Pho is the most famous Vietnamese street food. You can find steaming bowls of it in the city and the countryside, but it is more popular in the north.

The dish is made using fresh flat rice noodles, with a good broth made from oxtail bones or marrow bones. It needs to be clear, not muddy and dark, and fragrant with beef, anise and ginger. You can serve this soup with several toppings of beef, chicken and pork, adding spring onion, beansprouts, basil and a piece of lemon.

Hu tieu soup is so popular that local people have it for breakfast, lunch, dinner or even a late night meal. It is made of round yellow or skinny white rice noodles. Similar to pho, it can be made with beef, prawn, chicken or pork.

-Huong Tran, guide for Urban Adventures’ Saigon Street Food by Night tour

Laos

Khao tom is an addictive steamed dessert sold on the streets and made with a mixture of sticky rice, black bean and fresh coconut cream which is then steamed in 4in-long banana leaf parcels. It can also be made with ground rice powder, and other ingredients can be substituted in the mix, such as peanuts.

Kaipen is a Luang Prabang dish made from Mekong River weed that is dried and flattened and may be topped with vegetables, then sprinkled with sesame seeds, and then fried. It’s as thin as rice paper and as crunchy as a light crisp. It’s eaten as a snack on all occasions - from beers on the river with friends - or at weddings. It’s cheap and very moreish.

Claire Boobbyer, author of Footprint Vietnam, Cambodia & Laos

Malaysia

Penang is justifiably proud of assam laksa, the delicious fish noodle soup that may or may not originate there (variations can be found all along the coasts of northern Malaysia) but has since poured, in a mouth-puckering, spicy-sour tide, across the peninsula.
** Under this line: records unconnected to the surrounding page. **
Calculated properties

With DFT (PBE), we obtain for trigonal TiSTe (P3m1) a density of electronic states g(E) within roughly 0.4 eV on either side of the Fermi level of 0.446 states/eV per atom.
With r2SCAN meta-GGA, we obtain for ScFe3Pt3P4 (Amm2) (spins ferromagnetic) a density of electronic states g(E) within roughly 0.4 eV on either side of the Fermi level of 0.399 states/eV per atom, a spin polarization P close to the Fermi level of 7.30 % and a maximum local spin moment of 1.351 μB.
Calculations on hexagonal Cu$_{2}$InAlO$_{5}$ (P6$_{3}$/mmc) with DFT (PBEsol) yield a density of electronic states g(E) within roughly 0.4 eV on either side of the Fermi level of 0.564 states/eV per atom, a spin polarization P close to the Fermi level of -40.82 % and a maximum local spin moment of 0.572 μB.
With DFT (PBE), we obtain for trigonal VMoN$_{2}$ (P$\bar{3}$m1) a density of electronic states g(E) within roughly 0.4 eV on either side of the Fermi level of 0.456 states/eV per atom.
With DFT (PBEsol), we obtain for rhombohedral TaNb$_{5}$P$_{6}$ (R32) (at 3 GPa) a density of electronic states g(E) within roughly 0.4 eV on either side of the Fermi level of 0.281 states/eV per atom.
Calculations on hexagonal TaNb$_{5}$As$_{6}$ (P$\bar{6}$m2) with LAK yield a density of electronic states g(E) within roughly 0.4 eV on either side of the Fermi level of 0.217 states/eV per atom.
With DFT (PBEsol), we obtain for cubic Ta$_{4}$GaTe$_{4}$Se$_{4}$ (F$\bar{4}$3m) (remark: doubtful: the average over energy may be far from the value at the Fermi level itself, and can even change the other way) a density of electronic states g(E) within roughly 0.4 eV on either side of the Fermi level of 0.585 states/eV per atom.
Calculations on HfZrTa3NbC6 (Cm) (+1.5% uniaxial strain along [001]) with r2SCAN+rVV10 yield a density of electronic states g(E) within roughly 0.4 eV on either side of the Fermi level of 0.288 states/eV per atom.
With DFT-LDA, we obtain for orthorhombic Nb$_{3}$CN$_{2}$ (Pmmn) ((001) in-plane biaxial strain of -2%) a density of electronic states g(E) within roughly 0.4 eV on either side of the Fermi level of 0.453 states/eV per atom.
Calculations on La2Ag3Cu3Al4 (Amm2) (+0.8% uniaxial strain along [010]) with r2SCAN meta-GGA yield a density of electronic states g(E) within roughly 0.4 eV on either side of the Fermi level of 0.423 states/eV per atom, a strain energy per atom of 0.461 meV per atom and a σ$_{uniaxial}$ (tensile > 0) of 0.864 GPa.
Calculations on tetragonal ThFe$_{4}$Al$_{8}$ (I4/mmm) (uniaxial strain ∥ [110]: +1.5%, transverse dimensions constant) with DFT (PBEsol) yield a density of electronic states g(E) within roughly 0.4 eV on either side of the Fermi level of 0.585 states/eV per atom, a spin polarization P close to the Fermi level of -29.20 %, a maximum local spin moment of 1.424 μB, a strain energy per atom of 2.584 meV per atom and a σ$_{uniaxial}$ (tensile > 0) of 3.668 GPa. When unstrained ThFe4Al8 (I4/mmm) is measured, the ordered moment is 1 μB (powder, for Fe, 1.5 K, neutron diffraction).
Calculations on orthorhombic Nb$_{3}$ZrO$_{8}$ (Cmmm) ((010) in-plane biaxial strain of +3.6%) with PW91 (remark: doubtful: the average over energy may be far from the value at the Fermi level itself, and can even change the other way) yield a density of electronic states g(E) within roughly 0.4 eV on either side of the Fermi level of 0.822 states/eV per atom.
Calculations on monoclinic VNbSe$_{4}$ (P2$_{1}$/c) (ISPIN = 1) with DFT (PBEsol) yield a density of electronic states g(E) within roughly 0.4 eV on either side of the Fermi level of 0.795 states/eV per atom and an energy relative to the ferromagnetically initialized configuration of 78.72 meV per V atom.
With DFT (PBEsol), we obtain for tetragonal CuFe$_{2}$Co$_{2}$Ni$_{7}$ (P$\bar{4}$m2) (applied [110]–[001] shear of +3.38%) a density of electronic states g(E) within roughly 0.4 eV on either side of the Fermi level of 0.993 states/eV per atom, a spin polarization P close to the Fermi level of -55.16 %, a maximum local spin moment of 2.632 μB, a strain energy per atom of 5.805 meV per atom and a shearing stress of 5.196 GPa.
Calculations on trigonal Nb$_{2}$CN (P$\bar{3}$m1) (P$\bar{3}$m1-ordered, unlike-pair fraction 8%) with DFT (PBEsol) yield a density of electronic states g(E) within roughly 0.4 eV on either side of the Fermi level of 0.390 states/eV per atom.
Calculations on trigonal HfTa$_{5}$N$_{6}$ (P$\bar{3}$1m) with DFT (PBE) yield a density of electronic states g(E) within roughly 0.4 eV on either side of the Fermi level of 0.299 states/eV per atom.
With DFT (PBE), we obtain for trigonal TiReS$_{2}$Se$_{2}$ (P3m1) (remark: doubtful) a density of electronic states g(E) within roughly 0.4 eV on either side of the Fermi level of 0.554 states/eV per atom and a spin polarization P close to the Fermi level of 15.35 %.
Calculations on trigonal FeCo$_{3}$Pd$_{2}$ (P3m1) with DFT (PBEsol) (remark: doubtful) yield a density of electronic states g(E) within roughly 0.4 eV on either side of the Fermi level of 1.057 states/eV per atom and a spin polarization P close to the Fermi level of -46.08 %.
With DFT (PBE), we obtain for orthorhombic TiNiSi ((100) in-plane biaxial strain of +1.5%) a density of electronic states g(E) within roughly 0.4 eV on either side of the Fermi level of 0.592 states/eV per atom, a strain energy per atom of 5.778 meV per atom and a mean in-plane stress (negative in compression) of 4.759 GPa.
With DFT (PBEsol), we obtain for rhombohedral TiNbCo$_{4}$ (R$\bar{3}$m) (applied [1$\bar{1}$00]–[0001] shear of +0.75%) a density of electronic states g(E) within roughly 0.4 eV on either side of the Fermi level of 1.415 states/eV per atom, a strain energy per atom of 0.242 meV per atom and a shearing stress of 0.852 GPa.
Calculations on monoclinic Si$_{2}$CGe (Pm) ((001) in-plane biaxial strain of -1.5%) with DFT (PBE) yield a density of electronic states g(E) within roughly 0.4 eV on either side of the Fermi level of 0.122 states/eV per atom, a strain energy per atom of 6.070 meV per atom and a mean in-plane stress (negative in compression) of -4.195 GPa.
With PBE+D3(BJ), we obtain for trigonal Ag$_{2}$ZnIn$_{2}$S$_{5}$ (P3m1) a density of electronic states g(E) within roughly 0.4 eV on either side of the Fermi level of 0.307 states/eV per atom.
Calculations on orthorhombic MnFe$_{2}$Pt$_{4}$Ni$_{5}$ (Pmm2) with DFT (PBE) yield a density of electronic states g(E) within roughly 0.4 eV on either side of the Fermi level of 0.896 states/eV per atom, a spin polarization P close to the Fermi level of -28.09 % and a maximum local spin moment of 3.334 μB.
With DFT (PBE), we obtain for orthorhombic Mo$_{2}$RuN$_{3}$ (Cmc2$_{1}$) a density of electronic states g(E) within roughly 0.4 eV on either side of the Fermi level of 0.518 states/eV per atom.
Calculations on trigonal W$_{2}$MoN$_{3}$ (P3m1) ((0001) in-plane biaxial strain of +2%) with rVV10 yield a density of electronic states g(E) within roughly 0.4 eV on either side of the Fermi level of 0.750 states/eV per atom and a mean in-plane stress (negative in compression) of 6.592 GPa.
Calculations on monoclinic VMoS$_{4}$ (P2$_{1}$/c) (at 5 GPa) with DFT (PBE) yield a density of electronic states g(E) within roughly 0.4 eV on either side of the Fermi level of 0.668 states/eV per atom, a spin polarization P close to the Fermi level of 47.02 % and a maximum local spin moment of 1.734 μB.
With DFT (PBEsol), we obtain for VAlO3 (R3c) (spins ferromagnetic) (remark: doubtful) a density of electronic states g(E) within roughly 0.4 eV on either side of the Fermi level of 0.557 states/eV per atom and a spin polarization P close to the Fermi level of 99.99 %.
Calculations on orthorhombic MnCuP (Pnma) with DFT-LDA (remark: doubtful) yield a density of electronic states g(E) within roughly 0.4 eV on either side of the Fermi level of 0.560 states/eV per atom.
With DFT (PBEsol), we obtain for RbOs$_{2}$O$_{6}$ β-pyrochlore ((001) in-plane biaxial strain of -0.75%) a density of electronic states g(E) within roughly 0.4 eV on either side of the Fermi level of 0.606 states/eV per atom, a strain energy per atom of 1.445 meV per atom and a mean in-plane stress (negative in compression) of -1.883 GPa.
With r2SCAN meta-GGA, we obtain for trigonal TaSi$_{3}$C$_{2}$Ge$_{2}$ (P3m1) a density of electronic states g(E) within roughly 0.4 eV on either side of the Fermi level of 0.354 states/eV per atom.
Calculations on tetragonal La$_{3}$Ti$_{2}$CoO$_{9}$ (P4/mmm) (at 16 GPa) with DFT-LDA yield a density of electronic states g(E) within roughly 0.4 eV on either side of the Fermi level of 0.288 states/eV per atom, a spin polarization P close to the Fermi level of -3.40 % and a maximum local spin moment of 0.312 μB.
Calculations on orthorhombic Ti$_{3}$VO$_{8}$ (C222) (uniaxial strain ∥ [100]: -3%, transverse dimensions constant) with DFT (PBEsol) (remark: doubtful) yield a density of electronic states g(E) within roughly 0.4 eV on either side of the Fermi level of 0.277 states/eV per atom and a spin polarization P close to the Fermi level of 84.70 %.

The sourness comes from tamarind or, sometimes, sour mangosteen; the wonderful marriage of textures from the soft noodles, the hot liquid thickened with flaked, usually poached fish and the fresh garnish – mint, cucumber, occasionally pineapple – sprinkled on top to round it off.
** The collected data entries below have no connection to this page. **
Computed values

SevenNet-0 (machine-learned potential) gives the (010) surface of Ge2N2O in Cc (5.4 Å film) a surface energy of 1.01 J/m².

Al4 Co1 Sc3 (space group #229) | DFT-PBEsol | formation energy from the elements -0.26 eV per atom
InAlN2 (space group P3m1), +0.75% uniaxial strain along [0001] | DFT-r2SCAN | strain-induced change in total energy 0.633 meV/atom | uniaxial stress (+ tensile, − compressive) 2.119 GPa
GeO2 (space group C2/c) | MACE-MPA-0 (machine-learned potential) | average volume per atom 13.7 A^3/atom [experimental value: GeO2 (P42/mnm): volume 9.26 Å³/atom (diffraction)]
AgCuCdSiSe4 (space group I-4), +3.6% uniaxial strain along [110], other dimensions held | DFT-PBEsol | strain-induced change in total energy 8.928 meV/atom | uniaxial stress (+ tensile, − compressive) 3.324 GPa
LiCo2Ge (space group Fm-3m) | DFT-PBEsol | mass density 7.767 g cm⁻³ | ⟨dNN⟩ 2.393 Å | unit cell dimension a 5.527 Å | average distance from the Co site to its 8 nearest neighbors 2.393 Å [experimental value: a = 5.673 Å (diffraction)]
Al2 Ba1 Cd3 Si2 Sr1 Zn1 (space group #1) | DFT-r2SCAN | Ba–neighbour distance averaged over the 16 closest atoms 3.530 Å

-Nina Caplan, food and drink journalist

Cambodia

On som ang – grilled roasted bananas – are my favourite street food in Cambodia. Sweet bananas are encased in sticky rice that has been cooked with coconut milk and palm sugar, then the whole package is roasted inside a banana leaf on a mobile, open-air grill. The rice caramelises and forms a hard crust while the banana melts inside.

-Rebecca Luria-Phillips, food writer at realfoodcambodia.com

And some others you may think twice about trying

Cambodia: An arachnophobe's worst nightmare comes fried and crunchy in Cambodia. In Phnom Penh markets and in the town of Skuon, traders deep fry spiders for locals and adventurous tourists alike. The abdomen is only for the truly brave and is said to taste like "licking damp cobwebs."
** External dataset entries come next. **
HSE06 on r2SCAN geometries run on underdense amorphous InGaZnO₄ of density 4.75 g/cm³, In atom (bonded to 6 O at 2.15 to 2.32 Å), defect-free, melt-quenched sample 7 (remark: such values missed their lab check, which had only other elements; a learned potential made the glass) finished: quadrupole coupling C_Q of ¹¹⁵In = -159 MHz
HSE06 hybrid DFT run on amorphous indium zinc oxide with an atomic In:Zn ratio of 1:2, O vacancy (charge +1; the missing O was bonded to 4 In; nearest metals In at 1.9 Å, In at 2.1 Å, In at 2.5 Å, Zn at 2.9 Å and In at 2.9 Å) (remark: not checked against measurements; a learned potential made the glass; it may ionize in a larger cell) finished: energy relative to the mean of the two neighbouring charge states (positive if this form is never stable) = 0.25 eV
HSE06 (partly with r2SCAN force constants) + T-matrix and Boltzmann transport run on Ge, Se at a substitutional site, defect charge q = 0, n_def = 1 × 10^20 cm^-3, T = 300 K, RTA solution (remark: the same calculation in r2SCAN missed its lab check; rough, as its electronic state depends on the k-points; the force constants are rough) finished: phonon frequency (below which 50% of the heat is carried) = 0.99 THz, phonon mean free path (below which 50% of the heat is carried) = 770 nm
RPBE//rev-vdW-DF2 run on the reaction 3 Ir(s) + SiH(CH3)3(g) → Ir3Si(s) + 1/2 C(s) + 5/2 CH4(g) (remark: not checked against measurements) finished: electronic reaction energy = -1.81 eV, reaction free energy with each gas at 1 bar (200 °C) = -2.54 eV, reaction free energy with each gas at 1 bar (300 °C) = -2.69 eV, reaction free energy with each gas at 1 bar (400 °C) = -2.83 eV
rev-vdW-DF2 run on HCOOH* → CHOH* + O* on Mo(110) precovered with 5.3 Cl/nm², 1.12 nm² surface supercell (remark: this method missed its lab check on clean surfaces' barriers; the barrier may be too high, as the path starts above the reactants' lowest state; the layer rearranges into a higher form than its reference, and a lower one may exist; any barrier to entering the layer is left out) finished: energy of the transition state relative to the gas-phase reactant = -0.67 eV
r2SCAN+rVV10 run on HfSiO₄ (amorphous), one N2 molecule, passing through a ring of 1 Hf, 5 Si and 6 O at one periodic cell's bottleneck, centred 1.87 Å from the nearest atom of the undisturbed structure, closest contact 2.42 Å between N of the gas and O of the glass (remark: not checked against measurements; a learned potential made the glass) finished: barrier to permeation (highest point of the easiest path through the glass, relative to the free gas) = 1.76 eV, barrier to diffusion (highest point of the easiest path through the glass, relative to the lowest site) = 1.80 eV, zero-point correction to the barrier to permeation = 0.06 eV
PW6B95-D3(BJ)//ωB97X-D3(BJ) run on intermediate in the insertion channel leading to Al(SiHCl₂)(CH₃)₂ in the gas-phase AlH(CH₃)₂ + SiCl₂ reaction, off-pathway species, S = 0, with both reactant-side and product-side bonds (remark: not checked against measurements) finished: enthalpy at 298 K relative to the separated reactants = -133.6 kJ/mol
HSE06 (relaxed in HSE06) run on V_O+2H complex in a-InGaZnO (In:Ga:Zn = 1:1:2) (remark: a learned potential made the glass; not checked against measurements) finished: standard deviation over sites of the reaction energy per H of filling the vacancy from H2 gas (charge 0 when empty and 0 when filled, Fermi level at the conduction band minimum) = 0.18 eV, standard deviation over sites of the reaction energy per H of filling the vacancy from H2 gas (charge +2 when empty and 0 when filled, Fermi level at the conduction band minimum) = 0.24 eV
r2SCAN+rVV10 run on clean TiN (100) facet, inhibitor layer of diethyl sulfide (bound by Et2S → C2H5S* + C2H5*), surface cell area 1.78 nm², 0.6 molecules nm⁻² finished: fraction of the surface covered by the molecules' van der Waals spheres = 0.23, diameter of the widest opening = 9.9 Å, mean height of the molecules' top atoms above the surface = 4.1 Å
DFT-LDA run on wz-Al₀.₆₇Sc₀.₃₃N with a cation-site B concentration of 8.33%, (0001) epitaxial film, +2% biaxial strain, alloy modeled by one Al₂₈Sc₁₆B₄N₄₈ SQS (remark: the same calculation in r2SCAN+rVV10 missed its lab check) finished: optical permittivity perpendicular to c = 5.60, optical permittivity along c = 6.00
HSE06 hybrid DFT run on O vacancy close to the Si(001)/HfO₂ interface, 4.2 Å deep in a-HfO₂ on the lower Si(001) face, interface 2, 3 Hf neighbours (remark: one site in one model; the defect moves or rebonds away from this site) finished: net spin moment (charge state +2) = 0.00 μB, shortest distance across the vacancy, Hf-Hf (charge state +2) = 3.25 Å
B2GP-PLYP-D3(BJ)//ωB97X-D3(BJ) run on gas-phase dissociative electron attachment e⁻ + Ta(NEt2)2 → Ta(NEt2)⁻ + NEt2 (remark: not checked against measurements) finished: thermochemical threshold energy at 0 K = 4.05 eV
ωB97M-V/C-PCM//B3LYP-D4 run on aqueous Ge–Si oxidation reaction between H₂O₂ and the Ge(GeH₃)(SiH₃)(OH)–SiH₃ molecular cluster model of SiGe, 3 additional explicit water molecules, 1 M etchant, stepwise oxidation (remark: this method missed its lab check; ωB97M-V's barriers for Ge and SiGe are far above those from measured etch rates) finished: Gibbs energy barrier at 25 °C (largest rise from the reactants or any minimum reached first) = 83.5 kJ/mol, log10 of the Eyring rate per bond in s⁻¹ (25 °C, 1 mol/L of etchant) = -1.8
HSE06 + one-dimensional multiphonon theory run on GaN, N on the Ga site, net spin moment: 0 μB for charge 0, 1 μB for charge -1, metastable defect configuration for charge 0 (remark: such values missed their lab check badly, and real capture can be far faster) finished: direct multiphonon capture cross-section at 300 K (electron capture at charge 0) = 3.5e-16 cm², direct multiphonon capture cross-section at 150 K (electron capture at charge 0) = 3.3e-16 cm², direct multiphonon capture cross-section at 450 K (electron capture at charge 0) = 4.2e-16 cm², direct multiphonon capture coefficient at 300 K (electron capture at charge 0) = 9e-09 cm³/s, activation energy of the capture cross-section near 300 K (electron capture at charge 0) = 0.01 eV
r2SCAN + T-matrix and Boltzmann transport run on 4H-SiC in P63mc, Au on Si's site, 4H polytype, hexagonal (h) Si site, neutral, 3 unpaired electrons, 1e20 defects/cm³, averaged over directions (remark: this method missed its lab check; leaves out scattering by the defect's spin or reorientation) finished: lattice thermal conductivity at 300 K (free paths limited by boundaries to 20 nm) = 25.5 W/(m K), lattice thermal conductivity at 300 K (free paths limited by boundaries to 100 nm) = 55.8 W/(m K), lattice thermal conductivity at 300 K (free paths limited by boundaries to 1000 nm) = 88.9 W/(m K)
r2SCAN meta-GGA run on Si in Fd-3m, ordered alloy formed by replacing 1 out of every 32 Si atoms with As, Si₃₁As (I-43m), uncharged cell finished: mean lattice constant a (of the host's cell) = 5.440 Å, volume change per As atom (from the pure host) = 0.0 Å³
DFT (PBEsol) run on CoAl in Pm-3m, free-standing (100) slab, 1.27 nm thick,, 9 atomic planes, both outermost planes Al, [011] transport at 300 K (remark: not checked against measurements) finished: ballistic conductance per width (Fermi level shifted by -0.2 eV) = 9.08 G₀/nm, ballistic conductance per width (Fermi level shifted by -0.1 eV) = 8.97 G₀/nm, ballistic conductance per width (Fermi level shifted by +0.1 eV) = 11.8 G₀/nm, ballistic conductance per width (Fermi level shifted by +0.2 eV) = 14.3 G₀/nm
r2SCAN-D4//ωB97X-D3(BJ) run on gas-phase dissociative electron attachment e⁻ + MoCp2F → MoCpF + Cp⁻ (remark: not checked against measurements) finished: thermochemical threshold energy at 0 K = 1.58 eV
r2SCAN+SOC + Boltzmann transport with a constant mean free path run on BaPd in Cmcm, r2SCAN structure, axes a < c < b (remark: not checked against measurements) finished: transverse orbital magnetoresistance Δρ/ρ (averaged over three axes, with field times mean free path at 100 T nm) = 5.8 %, transverse orbital magnetoresistance Δρ/ρ (averaged over three axes, with field times mean free path at 1000 T nm) = 150 %, longitudinal orbital magnetoresistance Δρ/ρ (averaged over three axes, with field times mean free path at 100 T nm) = 1.5 %, longitudinal orbital magnetoresistance Δρ/ρ (averaged over three axes, with field times mean free path at 1000 T nm) = 21 %
DD-PBE0 on HSE06 geometries run on β-Si₃N₄, defect pair of C replacing N and B replacing Si, charge -1, spin 1/2, on the N site with 3 Si at a mean 1.73 Å, about Cs symmetry, nucleus: N with 3 Si at 1.72 to 1.74 Å, 2.92 Å from the atom with the most spin, mean of 2 alike finished: isotropic ¹⁴N hyperfine coupling a = 2.75 MHz, axial ¹⁴N hyperfine coupling b (A∥ = a + 2b) = 0.77 MHz, quadrupole coupling eQVzz/h of ¹⁴N = -2.35 MHz, net spin on the atom (in its Voronoi cell) = 0.012 electrons
r2SCAN meta-GGA run on alpha-quartz SiO2 in P3221, P on O's site, net spin 0 μB at charge +3 and 1 μB at charge +2 (remark: it has rearranged away from the named sites; one charge is never the lowest (negative U); a lower electronic state was found; an unsure charge correction; such values missed their lab check) finished: relaxation energy (charge +3, from the geometry of charge +2) = 1.67 eV, relaxation energy (charge +2, from the geometry of charge +3) = 2.61 eV
DD-PBE0 run on an O vacancy in amorphous In-Ga-Zn oxide (In:Ga:Zn = 5:1:6), 162-atom sample no. 3 (remark: a learned potential made the glass; not checked against measurements) finished: transition level below conduction band (+2/0, between each charge's most stable site) = -0.14 eV
ωB97M-V/SMD//B3LYP-D4 with no outer waters run on aqueous conversion of [Cu(C7H5O2)(H2O)2] (T-shaped, singlet, ligand bound by 1 carboxyl O) to [Cu(C7H5O2)(H2O)3] (seesaw, singlet, ligand bound by 1 carboxyl O), balanced by liquid water; ligand, in any protonation state: benzoate (remark: not checked against measurements) finished: standard Gibbs energy change at 25 °C = 7.2 kJ/mol
HSE06 on r2SCAN+rVV10 geometries run on zinc and zirconium co-doped AlN, hexagonal BN-like polymorph with planarity enforced, 16.7% and 16.7% of cation sites respectively, σ = 0, single SQS configuration, Al₃₂Zn₈Zr₈N₄₈ (remark: not checked against measurements) finished: energy relative to the wurtzite phase = 162.2 meV per formula unit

Philippines: Balut is definitely not for the queasy of stomach, these are fertilized duck eggs, hard boiled. A delicacy in the Philippines, the shell is picked off and the embryo inside eaten.

Thailand: Durians may look innocuous but these fruit are known for their stench. Julia Child, the American television chef, famously described it as: "something like a cross between dead babies mixed with strawberries and Camembert." Yum.

Locusts, silkworms and grasshoppers are just some of the edible insects tourists love daring themselves to try elsewhere, with the biggest selection most readily available in the backpacker haven of Khao San Road. Reliably crunchy.